● WORK TO COMPLETE
Which lines of the records contain the word "above"? Show each of them.

#### SOURCE DATA

First-principles data

compound	symmetry	experiment	method	result
triclinic (C₄H₅O₂N₃)(NH₃)	P1	-	HSE06+D3	theoretical minimum direct band gap 3.91 eV; calculated density 1.50 g/cm³; energy above the lowest-energy combination of other phases 102 meV/atom
rhombohedral CsIO₃	R3m	band gap = 4.2 eV (powder)	HSE06	theoretical minimum direct band gap 4.11 eV
orthorhombic Cs₂Pd₃Te₄	Fmmm	-	HSE06	theoretical minimum direct band gap 1.36 eV
monoclinic CuMg₂IBr₄	P2₁/m	-	HSE06	theoretical minimum direct band gap 3.24 eV
GeClF	P21/c	-	HSE06	theoretical minimum direct band gap 4.74 eV
hexagonal CsZnF₃	P6₃/mmc	-	HSE06	theoretical minimum direct band gap 7.28 eV
orthorhombic NaAg₃O₂	Ibam	-	r2SCAN	theoretical minimum direct band gap 0.94 eV
B2O3	P32	-	PBEsol	theoretical minimum direct band gap 8.29 eV
Ba3Hf3GeS10	P-1	-	HSE06	theoretical minimum direct band gap 1.85 eV
Rb2TiBr6	Fm-3m	-	HSE06	theoretical minimum direct band gap 2.63 eV
triclinic Na₅(CN₂)₂(N₃)	P1̄	-	HSE06	theoretical minimum direct band gap 4.66 eV
rhombohedral MgMnCl₆	R3	-	HSE06	theoretical minimum direct band gap 2.51 eV
rhombohedral Cs₂BiReO₆	R3m	-	HSE06	theoretical minimum direct band gap 3.95 eV
monoclinic PbP₂N₄	Cm	-	HSE06	theoretical minimum direct band gap 3.72 eV; theoretical electronic band gap E_g with SOC included 3.11 eV
BiCuS2	R-3m	BiCuS2 (Pnma): band gap = 1.65 eV (approximate value); BiCuS2 (emplectite, Pnma): density = 6.38 g/cm³ (298 K, specific gravity)	HSE06	theoretical minimum direct band gap 1.62 eV; calculated density 6.97 g/cm³; energy above the lowest-energy combination of other phases 127 meV/atom
tetragonal Tl₂HgSiTe₄	I4̄2m	-	HSE06	theoretical minimum direct band gap 1.03 eV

########

● SOLUTION FOR THIS PROBLEM
triclinic (C₄H₅O₂N₃)(NH₃)	P1	-	HSE06+D3	theoretical minimum direct band gap 3.91 eV; calculated density 1.50 g/cm³; energy above the lowest-energy combination of other phases 102 meV/atom
BiCuS2	R-3m	BiCuS2 (Pnma): band gap = 1.65 eV (approximate value); BiCuS2 (emplectite, Pnma): density = 6.38 g/cm³ (298 K, specific gravity)	HSE06	theoretical minimum direct band gap 1.62 eV; calculated density 6.97 g/cm³; energy above the lowest-energy combination of other phases 127 meV/atom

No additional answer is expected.